Within the joint European submicron silicon initiative (JESSI) project Silicon Hybrids, Industrial Microelectronics Center (IMC) has developed and MIL-std 883 B qualified a highly versatile thin film structure suitable for high reliability MCM applications. The basis is a four-layer structure with aluminum conductors and benzocyclobutene (BCB) dielectric formed on a 5 silicon wafer. Optionally, a solderable top layer of Ni and Au can be added for flip chip assembly, and passive components can be integrated simply by adding a SiCr and a SiO x N y layer beneath the four-layer structure. To achieve a mechanically stable structure, a good understanding is required of how different parameters, such as conductor and dielectric material, and layer structure and dimensions affect the final result. The evaluation has been focused on mechanical stresses due to thermal cycling and shock. Finite Element Analysis and Scanning Electron Microscopy have been utilized in the evaluation.

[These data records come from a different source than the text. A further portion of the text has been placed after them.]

Lattice="12.8567 0 0 -2.0524 12.6918 0 0 0 27.2" pbc="T T F"
H 7.08 2.814 2
H 3.353 5.987 2
H -0.375 9.16 2
H 8.755 12.333 2
H 1.73 0.184 2.474
H 10.859 3.357 2.474
H 7.132 6.53 2.474
H 3.405 9.703 2.474
O 5.86 1.102 3.332
O 2.133 4.275 3.332
O 11.262 7.448 3.332
O 7.535 10.621 3.332
Si 6.589 2.542 3.355
Si 2.862 5.715 3.355
Si -0.866 8.888 3.355
Si 8.264 12.061 3.355
Si 2.254 0.294 3.843
O 9.267 0.518 3.774
Si 11.383 3.467 3.843
O 5.539 3.691 3.774
Si 7.656 6.64 3.843
O 1.812 6.864 3.774
Si 3.929 9.813 3.843
O 10.941 10.037 3.774
O 0 2.816 3.898
O 9.129 5.989 3.898
O 5.402 9.162 3.898
O 1.675 12.335 3.898
Si 5.232 0.017 4.345
O 2.383 1.84 4.29
Si 1.505 3.19 4.345
O 11.512 5.013 4.29
Si 10.634 6.363 4.345
O 7.785 8.186 4.29
Si 6.907 9.536 4.345
O 4.058 11.359 4.29
O 7.806 2.578 4.414
O 4.078 5.75 4.414
O 0.351 8.923 4.414
O 9.48 12.096 4.414
Si 9.104 1.719 4.843
Si 5.376 4.892 4.844
Si 1.649 8.064 4.844
Si 10.778 11.239 4.839
O 10.407 2.674 4.864
O 6.679 5.849 4.864
O 2.952 9.021 4.865
O -0.774 12.192 4.865
O 5.258 0.639 5.837
O 1.547 3.813 5.833
O 10.666 6.992 5.837
O 6.937 10.168 5.834
O 8.905 1.119 6.325
O 5.187 4.287 6.326
O 1.448 7.468 6.327
O 10.578 10.632 6.318
Si 1.038 3.58 7.345
Si 6.422 9.916 7.34
Si 4.766 0.405 7.354
O 0.295 2.15 7.408
O 9.425 5.305 7.384
Si 10.178 6.73 7.353
O 5.69 8.481 7.379
O 1.98 11.659 7.424
O 0.004 4.75 7.736
O 11.043 0.621 7.796
Si 9.57 1.283 7.79
O 3.727 1.564 7.775
O 7.314 3.794 7.823
Si 5.843 4.456 7.794
O 3.583 6.963 7.8
Si 2.107 7.617 7.796
O 9.143 7.897 7.792
O -0.149 10.142 7.798
Si -1.616 10.817 7.779
O 5.39 11.076 7.771
O 9.716 2.838 8.195
O 5.992 6.017 8.183
O 2.256 9.178 8.198
O -1.451 12.372 8.165
Si 12.526 0.986 8.325
Si 8.803 4.159 8.333
Si 5.067 7.327 8.315
Si 1.337 10.489 8.316
O 6.019 0.474 8.368
O 2.285 3.644 8.369
O 11.415 6.788 8.383
O 7.668 9.969 8.369
O 8.62 0.516 8.841
Si 3.565 2.78 8.832
O 4.882 3.707 8.845
Si -0.153 5.929 8.84
O 1.166 6.853 8.847
Si 8.974 9.137 8.804
O 10.265 10.087 8.831
Si 5.244 12.294 8.829
Cl 5.016 7.937 10.241
Cl 12.456 1.535 10.265
Cl 8.774 4.788 10.252
Cl 1.254 11.093 10.269
Cl 3.29 2.079 10.699
Cl -0.401 5.131 10.666
Cl 8.662 8.464 10.72
Cl 4.959 11.598 10.697
Cu -0.167 9.222 11.147
Cu 10.644 8.121 11.68
Cu -0.37 7.612 12.81
Cu 10.521 6.661 13.556
C -3.866 8.369 18.239
C -0.138 1.665 18.258
H -0.15 1.494 19.349
H 3.945 8.263 19.301
H -4.011 8.417 19.332

A slab (51 C, 32 H, 12 O and 49 Si atoms), relaxed in PBEsol with the first 36 atoms held:
144
Lattice="10.6518 0 0 -5.3259 9.2248 0 0 0 25" pbc="T T F"
H 0 0 4.75
H 5.326 0 4.75
H 2.663 1.538 4.75
H 7.989 1.538 4.75
H 0 3.075 4.75
H 5.326 3.075 4.75
H -2.663 4.613 4.75
H 2.663 4.613 4.75
H 0 6.15 4.75
H 5.326 6.15 4.75
H -2.663 7.688 4.75
H 2.663 7.688 4.75
C 0 0 5.848
C 5.326 0 5.848
C 2.663 1.537 5.848
C 7.989 1.537 5.848
C 0 3.075 5.848
C 5.326 3.075 5.848
C -2.663 4.612 5.848
C 2.663 4.612 5.848
C 0 6.15 5.848
C 5.326 6.15 5.848
C -2.663 7.687 5.848
C 2.663 7.687 5.848
Si 3.551 0 6.479
Si 8.877 0 6.479
Si 0.888 1.537 6.479
Si 6.214 1.537 6.479
Si -1.775 3.075 6.479
Si 3.551 3.075 6.479
Si 0.888 4.612 6.479
Si 6.213 4.612 6.479
Si -1.775 6.15 6.479
Si 3.551 6.15 6.479
Si -4.438 7.687 6.479
Si 0.888 7.687 6.479
C 3.551 0.001 8.367
C 8.878 0.002 8.37
C 0.886 1.534 8.371
C 6.216 1.537 8.367
C -1.775 3.078 8.368
C 3.55 3.073 8.367
C 0.888 4.608 8.367
C 6.211 4.613 8.369
C -1.777 6.153 8.367
C 3.551 6.151 8.368
C 0.891 7.686 8.368
C 6.212 7.687 8.371
Si 2.661 1.536 9.001
Si 7.992 1.54 9.002
Si -0.001 3.07 9.002
Si 5.326 3.073 8.997
Si -2.664 4.616 8.997
Si 2.664 4.612 8.995
Si 0 6.147 8.992
Si 5.324 6.151 9.005
Si -2.665 7.691 9
Si 2.667 7.689 9.003
Si 0.002 9.224 8.994
Si 5.325 9.222 9.009
C 2.66 1.538 10.888
C 7.994 1.544 10.888
C -0.002 3.064 10.89
C 5.325 3.069 10.881
C -2.665 4.62 10.88
C 2.665 4.615 10.877
C 0 6.142 10.872
C 5.323 6.15 10.896
C -2.665 7.696 10.887
C 2.668 7.693 10.891
C 0.002 9.221 10.875
C 5.324 9.218 10.901
Si 1.769 0.007 11.541
Si 7.102 0.009 11.517
Si 4.438 1.528 11.514
Si 9.765 1.524 11.544
Si 1.777 3.083 11.516
Si 7.101 3.083 11.517
Si -0.889 4.605 11.512
Si 4.439 4.605 11.518
Si -3.55 6.159 11.52
Si 1.775 6.154 11.508
Si -0.883 7.679 11.504
Si 4.439 7.685 11.555
C 1.771 0.018 13.447
C 7.106 0.025 13.402
C 4.443 1.515 13.405
C 1.786 3.097 13.407
C 7.105 3.099 13.407
C -0.885 4.593 13.401
C 4.446 4.592 13.41
C -3.541 6.174 13.414
C 1.779 6.162 13.389
C -0.872 7.666 13.386
C 9.771 1.513 13.452
C 4.442 7.675 13.474
Si 2.678 1.565 14.023
Si 7.99 1.562 14.031
Si 5.338 3.049 14.014
Si 0.017 3.063 14.012
Si -2.648 4.635 14.017
Si 2.677 4.643 14.014
Si 0.015 6.125 14.007
Si 5.345 6.121 14.033
Si -2.632 7.709 14.005
Si 2.648 7.705 14.035
Si 0.013 9.2 14.007
Si 5.331 9.208 14.13
O 2.785 1.709 15.686
O 8.015 1.672 15.687
O 5.428 2.932 15.677
O 0.165 3.018 15.667
O -2.545 4.731 15.678
O 2.784 4.758 15.674
O 0.098 6.032 15.666
O 5.48 5.965 15.689
O 2.57 7.748 15.677
O -2.422 7.779 15.657
O 0.078 9.089 15.67
O -5.237 9.169 15.774
H 7.171 2.069 16.016
H 2.008 2.211 16.029
H 4.612 2.508 16.037
H 2.005 5.237 16.045
H -0.723 5.632 16.036
H 1.732 8.182 15.975
H -0.724 8.61 15.999
H -0.648 2.705 16.121
H 7.274 5.105 16.051
H 4.667 5.543 16.054
H -3.165 8.173 16.159
Si 5.288 9.152 17.448
H 4.204 6.904 17.702
H 2.457 0.205 17.797
H 9.157 1.944 17.765
H 0.229 2.368 18.074
H -3.357 7.721 18.078
H 3.06 8.215 18.065
C -0.536 1.581 18.172
C 4.108 7.898 18.159
C -3.672 8.774 18.175
H 4.351 7.812 19.234
H -0.691 1.408 19.252
H -3.765 8.97 19.259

The results show that good adhesion between the different layers, careful stress control in the materials, and metal thickness dependent restrictions in the design rules are necessary to pass the MIL-std tests. With increasing demands on system integration, performance and low production cost, flip chip mounting of dies has become an attractive technology. For flip chip assembly, the chips often have solder balls, whence the substrates must have solderable assembly pads. However, all chips are not available with solder balls, and in these cases solder balls must be applied either to the chip or the substrate. IMC has developed a process to produce solder balls with well-controlled thickness and composition for flip chip assembly on Si substrates. Using specially designed MCM-D test vehicles, flip chip mounting of dies has been evaluated with respect to electrical and mechanical reliability, tested by temperature and power cycling tests. Electrical continuity tests show good results, and the structures have withstood thermal shocks with ΔT = 300 °C. The processes are currently used in a number of projects and some examples of applications will be given.